◆ Document excerpt
[Start of Attachment]

SUZY PARKER OBITUARY IN “THE DAILY TELEGRAPH” IN 2003.
Suzy Parker who died on Saturday aged 69, was once said to be the highest-paid model in the world, earning more than £30,000 a year in the 1950s; she later embarked on a brief career as an actress in Hollywood.
Blessed with excellent bone structure, copper-coloured hair and seaweed-green eyes, Suzy Parker enchanted the great names of fashion in the 1950s. Christian Dior called her the most beautiful model in the world; she became the “signature” face for Coco Chanel and was photographed by Richard Avedon and Milton H Greene.
She was born Cecilia Anne Renee Parker on October 28 1933. Her elder sister was the model Dorian Leigh, who had been a magazine “cover girl” since the 1940s; and it was she who introduced the future Suzy Parker to modelling when she was a girl of only 14, taking her to see the modelling agent Eileen Ford. The agent’s initial impression was not favourable: she insisted that the teenager was, at 5 ft 9 ins, too tall to be a successful model
But Diana Vreeland, the fashion editor at Harpers Bazaar for 25 years and editor-in-chief of Vogue, disagreed; the influential arbiter of style and elegance immediately offered to use the 14 year old in fashion shoots. Suzy Parker soon became one of the most recognisable faces of the 1950s, and a forerunner of today’s “supermodels”.
It was perhaps inevitable that she should turn to Hollywood, and in 1957 Suzy Parker made her film debut in the musical Funny Face, which starred Fred Astaire and Audrey Hepburn – Hepburn was to become a good friend. Suzy Parker danced in a number called Think Pink, a send-up of editors such as Diana Vreeland
Further films followed. Also in 1957, Suzy Parker appeared opposite Cary Grant in Kiss Them for Me; the next year she was seen in Ten North Frederick, starring Gary Cooper. She appeared in The Best of Everything (1959); Circle of Deception (1961); The Interns (1962); andChamber of Horrors (1966).
There were also roles on the television screen, including parts in Tarzanand The Twilight Zone – in one episode of The Twilight Zone in 1963, entitled “Number Twelve Looks Just Like You”, she played six different characters.
In the film Circle of Deception, a spy thriller, she found herself playing opposite Bradford Dillman. They fell in love, and in 1963 they were married on board an ocean liner by the ship’s master. Five years later, she and Dillman abandoned the glamour of Hollywood for a more down-to-earth existence at Montecito, California. For the remainder of her life, the woman who had been one of the world’s most famous models shunned the limelight, preferring to be known as Suzy Parker Dillman.

[End of Attachment]

◆ Description of the task
According to the Suzy Parker obituary, in which film did she make her screen debut, and in what year?

◆ Listed records

[Start of Attachment]

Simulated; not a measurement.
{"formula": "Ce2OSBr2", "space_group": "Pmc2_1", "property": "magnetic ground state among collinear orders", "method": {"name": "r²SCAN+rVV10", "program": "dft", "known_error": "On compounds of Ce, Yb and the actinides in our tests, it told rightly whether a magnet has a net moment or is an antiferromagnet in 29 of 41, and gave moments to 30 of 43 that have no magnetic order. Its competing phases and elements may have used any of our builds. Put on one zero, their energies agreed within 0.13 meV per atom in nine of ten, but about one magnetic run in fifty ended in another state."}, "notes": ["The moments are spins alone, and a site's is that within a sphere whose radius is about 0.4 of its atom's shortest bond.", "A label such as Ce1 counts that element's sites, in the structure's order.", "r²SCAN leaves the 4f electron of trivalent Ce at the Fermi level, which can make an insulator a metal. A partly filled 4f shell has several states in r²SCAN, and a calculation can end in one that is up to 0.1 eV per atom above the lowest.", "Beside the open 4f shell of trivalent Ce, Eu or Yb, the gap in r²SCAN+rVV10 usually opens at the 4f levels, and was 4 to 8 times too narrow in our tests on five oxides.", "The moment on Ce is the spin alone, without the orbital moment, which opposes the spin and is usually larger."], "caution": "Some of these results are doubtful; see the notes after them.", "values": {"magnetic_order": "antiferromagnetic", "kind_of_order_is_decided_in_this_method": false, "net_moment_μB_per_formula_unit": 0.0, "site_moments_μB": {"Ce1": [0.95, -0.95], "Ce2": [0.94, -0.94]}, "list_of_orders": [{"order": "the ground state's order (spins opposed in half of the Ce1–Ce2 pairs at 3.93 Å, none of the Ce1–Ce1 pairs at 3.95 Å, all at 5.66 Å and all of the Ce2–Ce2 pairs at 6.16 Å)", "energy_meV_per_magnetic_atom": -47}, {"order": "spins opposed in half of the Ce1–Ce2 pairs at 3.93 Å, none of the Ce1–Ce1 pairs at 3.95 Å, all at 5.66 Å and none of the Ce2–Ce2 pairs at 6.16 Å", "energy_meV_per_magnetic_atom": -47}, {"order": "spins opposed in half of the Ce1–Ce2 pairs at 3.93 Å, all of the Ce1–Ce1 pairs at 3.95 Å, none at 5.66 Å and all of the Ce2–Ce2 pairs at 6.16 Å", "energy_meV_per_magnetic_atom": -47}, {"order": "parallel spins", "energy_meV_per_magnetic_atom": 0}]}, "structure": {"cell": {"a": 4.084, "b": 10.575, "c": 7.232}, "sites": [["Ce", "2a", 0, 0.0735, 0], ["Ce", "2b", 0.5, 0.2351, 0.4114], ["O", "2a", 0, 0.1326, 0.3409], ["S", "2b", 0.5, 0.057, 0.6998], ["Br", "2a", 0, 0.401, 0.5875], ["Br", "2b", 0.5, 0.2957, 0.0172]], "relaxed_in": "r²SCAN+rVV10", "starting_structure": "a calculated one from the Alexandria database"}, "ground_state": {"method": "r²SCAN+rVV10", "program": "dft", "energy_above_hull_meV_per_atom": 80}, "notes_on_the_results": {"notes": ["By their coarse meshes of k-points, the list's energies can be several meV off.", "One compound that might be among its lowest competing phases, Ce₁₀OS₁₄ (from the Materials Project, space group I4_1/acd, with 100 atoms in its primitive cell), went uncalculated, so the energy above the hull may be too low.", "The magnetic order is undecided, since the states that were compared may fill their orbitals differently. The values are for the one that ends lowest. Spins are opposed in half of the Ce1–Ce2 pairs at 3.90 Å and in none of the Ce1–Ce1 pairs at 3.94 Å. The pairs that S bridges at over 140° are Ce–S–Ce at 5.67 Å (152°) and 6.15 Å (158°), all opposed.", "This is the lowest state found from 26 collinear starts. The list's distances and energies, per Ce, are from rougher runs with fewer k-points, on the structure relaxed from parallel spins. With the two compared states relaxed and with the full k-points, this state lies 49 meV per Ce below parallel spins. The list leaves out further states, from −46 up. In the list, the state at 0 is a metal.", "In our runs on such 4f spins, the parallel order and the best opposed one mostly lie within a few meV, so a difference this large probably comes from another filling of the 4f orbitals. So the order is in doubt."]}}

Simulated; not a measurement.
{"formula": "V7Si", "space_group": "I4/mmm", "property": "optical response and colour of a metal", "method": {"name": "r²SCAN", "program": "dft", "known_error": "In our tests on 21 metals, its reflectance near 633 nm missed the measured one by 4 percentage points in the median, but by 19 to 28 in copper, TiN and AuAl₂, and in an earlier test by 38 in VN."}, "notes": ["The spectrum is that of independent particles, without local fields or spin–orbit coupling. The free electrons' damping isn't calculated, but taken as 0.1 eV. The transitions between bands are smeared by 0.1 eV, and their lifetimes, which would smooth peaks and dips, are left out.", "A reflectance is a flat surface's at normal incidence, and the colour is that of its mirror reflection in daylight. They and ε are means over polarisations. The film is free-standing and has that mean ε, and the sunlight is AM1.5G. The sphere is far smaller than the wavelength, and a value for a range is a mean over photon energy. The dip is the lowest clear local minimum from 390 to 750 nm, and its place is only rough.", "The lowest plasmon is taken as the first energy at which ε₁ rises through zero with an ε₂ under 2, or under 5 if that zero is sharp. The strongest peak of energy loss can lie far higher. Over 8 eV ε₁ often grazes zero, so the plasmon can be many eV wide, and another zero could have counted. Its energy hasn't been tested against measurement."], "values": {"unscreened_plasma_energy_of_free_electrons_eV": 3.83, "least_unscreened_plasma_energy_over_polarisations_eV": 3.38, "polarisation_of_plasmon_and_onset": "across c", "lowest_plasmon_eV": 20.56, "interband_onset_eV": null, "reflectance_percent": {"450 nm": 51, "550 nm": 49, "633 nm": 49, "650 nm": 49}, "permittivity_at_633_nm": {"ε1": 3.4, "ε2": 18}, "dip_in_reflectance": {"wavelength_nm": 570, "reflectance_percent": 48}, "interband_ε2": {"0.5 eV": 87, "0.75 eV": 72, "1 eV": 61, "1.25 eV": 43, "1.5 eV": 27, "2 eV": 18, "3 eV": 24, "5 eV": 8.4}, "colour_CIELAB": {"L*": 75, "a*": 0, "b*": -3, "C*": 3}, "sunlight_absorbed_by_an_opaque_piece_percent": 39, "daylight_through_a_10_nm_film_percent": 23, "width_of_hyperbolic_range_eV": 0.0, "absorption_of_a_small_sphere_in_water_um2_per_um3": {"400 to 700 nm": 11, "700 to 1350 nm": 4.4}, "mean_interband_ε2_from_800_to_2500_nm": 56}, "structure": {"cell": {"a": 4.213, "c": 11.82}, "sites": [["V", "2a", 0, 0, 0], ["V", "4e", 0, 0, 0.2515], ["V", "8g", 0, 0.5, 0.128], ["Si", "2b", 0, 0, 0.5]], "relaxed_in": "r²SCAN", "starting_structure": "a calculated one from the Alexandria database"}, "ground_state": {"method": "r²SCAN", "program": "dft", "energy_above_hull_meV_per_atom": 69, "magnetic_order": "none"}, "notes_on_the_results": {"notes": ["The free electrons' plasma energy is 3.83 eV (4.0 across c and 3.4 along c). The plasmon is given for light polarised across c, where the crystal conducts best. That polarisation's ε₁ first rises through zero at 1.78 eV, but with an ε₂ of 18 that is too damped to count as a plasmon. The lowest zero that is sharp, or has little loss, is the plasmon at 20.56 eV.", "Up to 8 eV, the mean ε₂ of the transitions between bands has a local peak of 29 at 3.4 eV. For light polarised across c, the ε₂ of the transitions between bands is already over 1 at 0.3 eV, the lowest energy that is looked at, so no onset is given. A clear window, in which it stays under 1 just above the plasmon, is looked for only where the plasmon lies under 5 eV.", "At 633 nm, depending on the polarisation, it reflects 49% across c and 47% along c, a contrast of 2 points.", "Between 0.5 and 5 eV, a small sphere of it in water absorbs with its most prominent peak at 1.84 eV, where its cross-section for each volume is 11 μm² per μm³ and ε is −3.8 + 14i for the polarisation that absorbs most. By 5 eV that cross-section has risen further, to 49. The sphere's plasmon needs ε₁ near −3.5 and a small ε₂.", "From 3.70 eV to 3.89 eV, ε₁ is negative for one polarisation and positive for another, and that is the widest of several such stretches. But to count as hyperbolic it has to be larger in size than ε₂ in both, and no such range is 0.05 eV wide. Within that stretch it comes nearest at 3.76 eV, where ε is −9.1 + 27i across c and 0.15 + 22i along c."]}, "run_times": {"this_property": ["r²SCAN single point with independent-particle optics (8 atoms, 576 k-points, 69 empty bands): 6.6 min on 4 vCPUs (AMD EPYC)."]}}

[End of Attachment]
[Start of Attachment]

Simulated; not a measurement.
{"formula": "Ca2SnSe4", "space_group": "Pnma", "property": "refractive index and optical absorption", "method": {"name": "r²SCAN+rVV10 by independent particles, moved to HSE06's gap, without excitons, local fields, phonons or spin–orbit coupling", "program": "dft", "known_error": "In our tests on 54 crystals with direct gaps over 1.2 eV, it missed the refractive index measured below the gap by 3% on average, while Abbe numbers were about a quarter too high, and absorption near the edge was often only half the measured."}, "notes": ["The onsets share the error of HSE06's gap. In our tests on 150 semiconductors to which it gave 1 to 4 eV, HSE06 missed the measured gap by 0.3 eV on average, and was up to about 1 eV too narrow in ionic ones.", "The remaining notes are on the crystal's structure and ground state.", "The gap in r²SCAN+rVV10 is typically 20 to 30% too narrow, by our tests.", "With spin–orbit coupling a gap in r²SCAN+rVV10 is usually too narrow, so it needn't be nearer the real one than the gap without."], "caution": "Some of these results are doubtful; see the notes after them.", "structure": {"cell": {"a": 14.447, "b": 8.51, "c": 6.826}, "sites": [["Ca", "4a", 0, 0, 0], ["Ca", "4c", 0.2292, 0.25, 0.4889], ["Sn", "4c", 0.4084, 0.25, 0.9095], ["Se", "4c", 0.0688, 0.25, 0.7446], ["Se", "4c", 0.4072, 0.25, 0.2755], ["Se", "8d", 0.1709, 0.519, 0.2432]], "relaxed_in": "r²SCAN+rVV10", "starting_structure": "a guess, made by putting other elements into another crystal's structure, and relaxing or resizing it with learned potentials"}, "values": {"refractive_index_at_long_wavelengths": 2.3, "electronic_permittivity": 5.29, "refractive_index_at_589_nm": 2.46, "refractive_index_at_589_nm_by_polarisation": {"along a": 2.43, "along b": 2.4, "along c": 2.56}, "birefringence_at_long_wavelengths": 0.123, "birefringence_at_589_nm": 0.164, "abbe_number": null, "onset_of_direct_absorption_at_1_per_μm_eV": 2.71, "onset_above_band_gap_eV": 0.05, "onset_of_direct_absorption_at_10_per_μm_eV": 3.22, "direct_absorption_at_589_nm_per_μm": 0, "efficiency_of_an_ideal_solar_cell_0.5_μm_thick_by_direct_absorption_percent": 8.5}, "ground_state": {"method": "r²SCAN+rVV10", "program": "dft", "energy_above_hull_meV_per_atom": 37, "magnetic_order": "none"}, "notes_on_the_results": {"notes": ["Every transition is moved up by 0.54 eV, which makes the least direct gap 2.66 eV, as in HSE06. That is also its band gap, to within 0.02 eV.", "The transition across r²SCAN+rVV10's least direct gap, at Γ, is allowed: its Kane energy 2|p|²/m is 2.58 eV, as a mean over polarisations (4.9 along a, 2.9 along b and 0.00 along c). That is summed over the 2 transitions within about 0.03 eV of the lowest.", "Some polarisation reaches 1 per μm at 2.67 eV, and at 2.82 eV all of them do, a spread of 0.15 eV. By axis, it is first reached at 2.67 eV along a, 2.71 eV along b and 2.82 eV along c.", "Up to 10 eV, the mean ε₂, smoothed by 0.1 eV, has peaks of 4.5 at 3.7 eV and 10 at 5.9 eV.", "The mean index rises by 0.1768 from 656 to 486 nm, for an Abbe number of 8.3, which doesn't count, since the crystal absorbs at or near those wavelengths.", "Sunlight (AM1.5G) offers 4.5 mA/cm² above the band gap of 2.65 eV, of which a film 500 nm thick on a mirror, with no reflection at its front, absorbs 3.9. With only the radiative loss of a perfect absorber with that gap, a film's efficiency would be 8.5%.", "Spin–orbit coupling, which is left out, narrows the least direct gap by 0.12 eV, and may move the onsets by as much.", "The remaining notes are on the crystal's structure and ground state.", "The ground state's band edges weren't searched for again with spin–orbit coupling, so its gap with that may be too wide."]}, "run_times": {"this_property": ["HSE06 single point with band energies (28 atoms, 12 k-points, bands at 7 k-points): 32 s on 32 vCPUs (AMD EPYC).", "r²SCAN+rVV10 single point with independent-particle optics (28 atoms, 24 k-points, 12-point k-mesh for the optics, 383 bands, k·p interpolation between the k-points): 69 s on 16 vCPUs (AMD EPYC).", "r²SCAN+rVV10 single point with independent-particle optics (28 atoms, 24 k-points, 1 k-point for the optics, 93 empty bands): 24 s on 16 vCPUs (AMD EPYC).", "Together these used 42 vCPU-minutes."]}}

[End of Attachment]

◆ Final answer
She made her film debut in the musical Funny Face in 1957.